The excellence of their singing is, of course, partly down to their chorus master Gregory Batsleer, who here warranted cheers of his own by conducting the combined forces of the chorus and the Scottish Chamber Orchestra. He resisted all the temptations to give the limelight to the chorus, instead giving space for Schubert’s wonderfully strange orchestral textures, such as the wheezy natural brass in the early section of the Gloria, the mystical winds of Et incarnatus est and the strident strings of the Crucifixus. Indeed, the overall balance of the performance was a striking success, nowhere more so than in the great fugue that ends the Gloria, the highlight of the whole evening. Each choral line was cleanly elucidated and built together with architectural certainty, but the balance with the running violin lines of the orchestra was kept level, producing an exhilarating overall effect.
The quartet of soloists mostly blended well, though I didn’t enjoy the strident edge to the voice of soprano Ruby Hughes, nor some occasionally distracting, rather melodramatic, physical gestures. Idunnu Münch’s darkly lustrous mezzo-soprano and Thomas Walker’s bright tenor matched one another well, and Callum Thorpe’s bass-baritone was rich and authoritative. Overall, a great success.

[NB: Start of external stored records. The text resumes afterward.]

DFT results

crystal & space group & system & theory & remark & surface formation energy [J m⁻²] \\
\hline
VPbKO$_{4}$ & Pnma, #62 & (001)-oriented surface & DFT (r2SCAN) & - & 0.34 \\
Mg2Ag6Ga3 & P-1 & (100) surface & DFT (r2SCAN) & - & 0.88 \\
BaC$_{2}$O$_{2}$N$_{4}$·3H$_{2}$O & Pnma, #62 & (011)-oriented surface & r²SCAN+rVV10 & perhaps lowered by a distortion & 0.28 \\
Sm3InC & Pm-3m & (110) surface & DFT (r2SCAN) & - & 1.14 \\
NiIr14 & P42/mnm & (001) surface, no spin & DFT (r2SCAN) & perhaps lowered by a distortion & 1.66 \\
XA-type CoFe$_{2}$Si & - & (331)-oriented surface & DFT (r2SCAN) & - & 2.46 \\
Al$_{8}$In$_{3}$LaSb$_{12}$ & P1, #1 & (1-32)-oriented surface & DFT (r2SCAN) & - & 0.56 \\
FeMn$_{5}$ & Cmmm, #65 & (131)-oriented surface & DFT (r2SCAN) & - & 1.86 \\
Cu$_{2}$MgGe$_{2}$ & I4/mmm, #139 & (112)-oriented surface & DFT (r2SCAN) & - & 0.81 \\
Rb2MgBr4 & I4/mmm & (110) surface & r²SCAN+rVV10 & - & 0.26 \\
Ti$_{8}$RhLa$_{7}$Sb$_{8}$O$_{48}$ & P312, #149 & (10-10)-oriented surface & DFT (r2SCAN) & may be polar & 1.51 \\
Sc2BiSe & P63/mmc & (10-11) surface & r²SCAN+rVV10 & - & 0.98 \\
LaYO$_{4}$ & Cm, #8 & (11-1)-oriented surface & DFT (r2SCAN) & - & 0.77 \\
TaGe & P2$_{1}$3, #198 & (221)-oriented surface & DFT-PBEsol & - & 2.26 \\
Ni5InAl4 & P4/mmm & (105) surface, no spin & DFT (r2SCAN) & - & 1.58 \\
Ga$_{2}$Zn$_{3}$CdAg$_{2}$S$_{8}$ & P1, #1 & (01-1)-oriented surface & DFT (r2SCAN) & - & 0.37 \\
Co2ZrAl & Fm-3m & (221) surface & DFT (r2SCAN) & - & 2.49 \\
Sc$_{2}$SiAs & Cmcm, #63 & (111)-oriented surface & DFT (r2SCAN) & - & 0.95 \\
FeMn$_{3}$ & P1, #1 & (11-1)-oriented surface & DFT (r2SCAN) & - & 1.85 \\
Hg$_{27}$PS$_{26}$ & F-43m, #216 & (311)-oriented surface & DFT (r2SCAN) & - & 0.38 \\
ScB12 & Fm-3m & (331) surface & DFT-PBEsol & - & 2.81 \\
WNbTa & Fmm2, #42 & (001)-oriented surface & DFT (r2SCAN) & - & 2.49 \\
BaAlF5 & P212121 & (100) surface & DFT (r2SCAN) & - & 0.55 \\
Ca6Pt5 & C2/m & (201) surface & DFT (r2SCAN) & - & 0.69 \\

I wish I could say the same for the first half. Maybe it was because I was in a part of the Queen’s Hall where I don’t usually sit – under the balcony, which I guess could make the sound a little boxy, but I can’t compare it for sure – but the chorus sounded tentative and uncertain in their singing of Mendelssohn’s Verleih uns Frieden, and nor did they balance effectively with the cello line of the opening, turning what should be a warm smoking jacket of sound into something uncomfortable and unbalanced. Maybe my ear had tuned into the unusual acoustic by the time they got to Robert Schumann’s Nachtlieid, because it sounded better alongside the brooding orchestral introduction. Schumann runs out of ideas about five minutes before this overlong piece’s conclusion, however, and spends the last chunk going round in circles as though too taken with his own inspiration.
And I will never know whether it was the balance, the acoustic or the performing version which bothered me in the performance of Bach’s Concerto for Two Violins. This is a reconstruction of what might have been the original version of his double harpsichord concerto BWV 1060, but the pair of violins struggled to make an impact against the rich bed of string sound that surrounded them. Stephanie Gonley and Marcus Barcham Stevens are both regular members of the SCO, so they should know well how to perform with members of their own team, but often I struggled to hear them, their instruments absorbed by the warm, full-bodied orchestral texture. Only in the slow movement, where the soloists had the feeling of a couple finishing one another’s sentences, did this become more winning, but overall, I ended up wondering whether it was really wise to reconstruct this concerto for this choice of instruments.
Maybe the Schubert was genuinely better, and maybe my ear had just tuned in more effectively by then. Either way, this was a concert of two halves, at least from where I was sitting.